User-Agent: Mozilla/5.0 (Windows; U; Windows NT 5.1; en-US; rv:
1.8.1.4) Gecko/20070515 Firefox/2.0.0.4
Keep-Alive: 300
Accept-Encoding: gzip,deflate
Accept-Charset: ISO-8859-1,utf-8;q=0.7,;q=0.7
Accept-Language: en-us,en;q=0.5
Cookie: sessionid=6d7dd6277ec64983bf642760d7d77d6a
Connection: keep-alive
Accept: text/xml,application/xml,application/xhtml+xml,text/
html;q=0.9,text/plain;q=0.8,image/png,
/*;q=0.5
Host:

And here is how the server responds to FireFox:

HTTP/1.x 200 OK
Date: Tue, 12 Jun 2007 17:30:20 GMT
Server: Microsoft-IIS/6.0
MicrosoftOfficeWebServer: 5.0_Pub
X-Powered-By: ASP.NET
X-AspNet-Version: 1.1.4322
Cache-Control: private
Expires: Tue, 12 Jun 2007 17:29:18 GMT
Content-Type: text/html; charset=utf-8
Content-Length: 81118

I am sending this exact same header using Ruby’s Net::HTTP.get method:

server = Net::HTTP.new(uri.host, uri.port)
response,data = server.get(uri.request_uri, headers)

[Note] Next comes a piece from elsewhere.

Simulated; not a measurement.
{"formula": "Mn3Pd6Zn", "space_group": "P-1", "property": "magnetic ground state among collinear orders", "method": {"name": "r²SCAN", "program": "dft", "known_error": "On metals of V to Ni other than oxides and halides in our tests, it told rightly whether a magnet has a net moment or is an antiferromagnet in 82 of 96, made strong magnets' net moments 14% too large on average, and gave moments to 13 of 22 that have no magnetic order. Its competing phases and elements may have used any of our builds. Put on one zero, their energies agreed within 0.13 meV per atom in nine of ten, but about one magnetic run in fifty ended in another state."}, "notes": ["The moments are spins alone, and a site's is that within a sphere whose radius is about 0.4 of its atom's shortest bond.", "A label such as Mn2 counts that element's sites, in the structure's order.", "Plain r²SCAN's moments in the antiferromagnetic metals that we tested were about right where the measured ones are large, but 1 to 2 μB too high where those are about 2 μB or less. Plain r²SCAN also gives moments, small or large, to many metals that have no magnetic order."], "caution": "Some of these results are doubtful; see the notes after them.", "structure": {"cell": {"a": 4.614, "b": 7.323, "c": 9.615, "alpha": 68.44, "beta": 77.21, "gamma": 81.68}, "sites": [["Mn", "2i", 0.2317, 0.2623, 0.4984], ["Mn", "2i", 0.25, 0.0386, 0.1033], ["Mn", "2i", 0.2546, 0.8532, 0.6997], ["Pd", "2i", 0.2364, 0.3477, 0.1911], ["Pd", "2i", 0.2362, 0.743, 0.9956], ["Pd", "2i", 0.2397, 0.6497, 0.3014], ["Pd", "2i", 0.2562, 0.1468, 0.8033], ["Pd", "2i", 0.2565, 0.9543, 0.4029], ["Pd", "2i", 0.2613, 0.5566, 0.6051], ["Zn", "2i", 0.2729, 0.4449, 0.8943]], "relaxed_in": "r²SCAN", "starting_structure": "a calculated one from the Alexandria database"}, "values": {"magnetic_order": "antiferromagnetic", "kind_of_order_is_decided_in_this_method": true, "net_moment_μB_per_formula_unit": 0.0, "site_moments_μB": {"Mn2": [4.11, -4.11], "Mn1": [4.15, -4.15], "Mn3": [4.11, -4.11], "Pd6": [0.05, -0.05], "Pd3": [0.12, -0.12], "Pd5": [0.04, -0.04]}, "list_of_orders": [{"order": "the ground state's order (spins opposed in all of the Mn1–Mn3 pairs at 2.91 Å, half of the Mn2–Mn2 pairs at 3.23 Å, half of the Mn2–Mn3 pairs at 3.26 Å and none of the Mn1–Mn3 pairs at 5.35 Å)", "energy_meV_per_magnetic_atom": -39}, {"order": "spins opposed in all of the Mn1–Mn3 pairs at 2.91 Å, half of the Mn2–Mn2 pairs at 3.23 Å, half of the Mn2–Mn3 pairs at 3.26 Å and all of the Mn1–Mn3 pairs at 5.35 Å", "energy_meV_per_magnetic_atom": -37}, {"order": "spins opposed in all of the Mn1–Mn3 pairs at 2.91 Å, none of the Mn2–Mn2 pairs at 3.23 Å, none of the Mn2–Mn3 pairs at 3.26 Å and all of the Mn1–Mn3 pairs at 5.35 Å", "energy_meV_per_magnetic_atom": -26}, {"order": "parallel spins", "energy_meV_per_magnetic_atom": 0}]}, "ground_state": {"method": "r²SCAN", "program": "dft", "energy_above_hull_meV_per_atom": 23}, "notes_on_the_results": {"notes": ["By their coarse meshes of k-points, the list's energies can be several meV off.", "The crystal's relaxation began in space group P2_1/m with 20 atoms in the primitive cell, and didn't keep that symmetry.", "Spins are opposed in all of the Mn2–Mn2 pairs at 2.83 Å and in all of the Mn2–Mn3 pairs at 2.87 Å.", "This is the lowest state found from 52 collinear starts. The list's distances and energies, per Mn, are from rougher runs with fewer k-points, on one structure from earlier in the search, far from the final one. With the two compared states relaxed and with the full k-points, this state lies 96 meV per Mn below parallel spins. The list leaves out further states, from −19.2 up.", "This order ends lower than in the list, after a relaxation that strains the crystal by up to 13.2% and shifts atoms by up to 0.11 Å.", "Parallel spins gain 17.5 meV per Mn by a distortion that changes the crystal's symmetry, to which an opposed order led, and the comparison allows for that."]}}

where headers is a hash with the exact same keys and values as the
FireFox headers above (the cookie value differs, of course, as that is
retrieved and stored dynamically). But I always get redirected to the
exact same URL that I just GETed. This is the response I get:

RESPONSE: #Net::HTTPFound:0x300c604
Printing Response:

cache-control: private
expires: Tue, 12 Jun 2007 18:17:26 GMT
x-aspnet-version: 1.1.4322
content-type: text/html; charset=utf-8
x-powered-by: ASP.NET
date: Tue, 12 Jun 2007 18:18:26 GMT
microsoftofficewebserver: 5.0_Pub
server: Microsoft-IIS/6.0
content-length: 200
location:

Can anyone enlighten me as to what I am doing differently that the
site redirects me to the same place? I can’t tell if it’s something
I’m doing wrong or something Ruby is doing that is not the same as
what FireFox is doing. Thanks.

Accept: text/xml,application/xml,application/xhtml+xml,text/
html;q=0.9,text/plain;q=0.8,image/png,/;q=0.5
Host:

Presumably this is from LiveHTTPHeaders? I note that the Referer header
is not included herein, but Firefox does send those data by default.
Perhaps that’s the substantive difference between the Firefox request
and the Net::HTTP request? Just a thought.

  • donald

On Jun 12, 1:03 pm, “Ball, Donald A Jr (Library)”
[email protected] wrote:

Accept: text/xml,application/xml,application/xhtml+xml,text/
html;q=0.9,text/plain;q=0.8,image/png,/;q=0.5
Host:

Presumably this is from LiveHTTPHeaders? I note that the Referer header
is not included herein, but Firefox does send those data by default.
Perhaps that’s the substantive difference between the Firefox request
and the Net::HTTP request? Just a thought.

  • donald

Donald,

Good thought. The GET right before this one that FireFox sent did have
the referer field but then it wasn’t there for this one, so I removed
it. Any other ideas?

Matt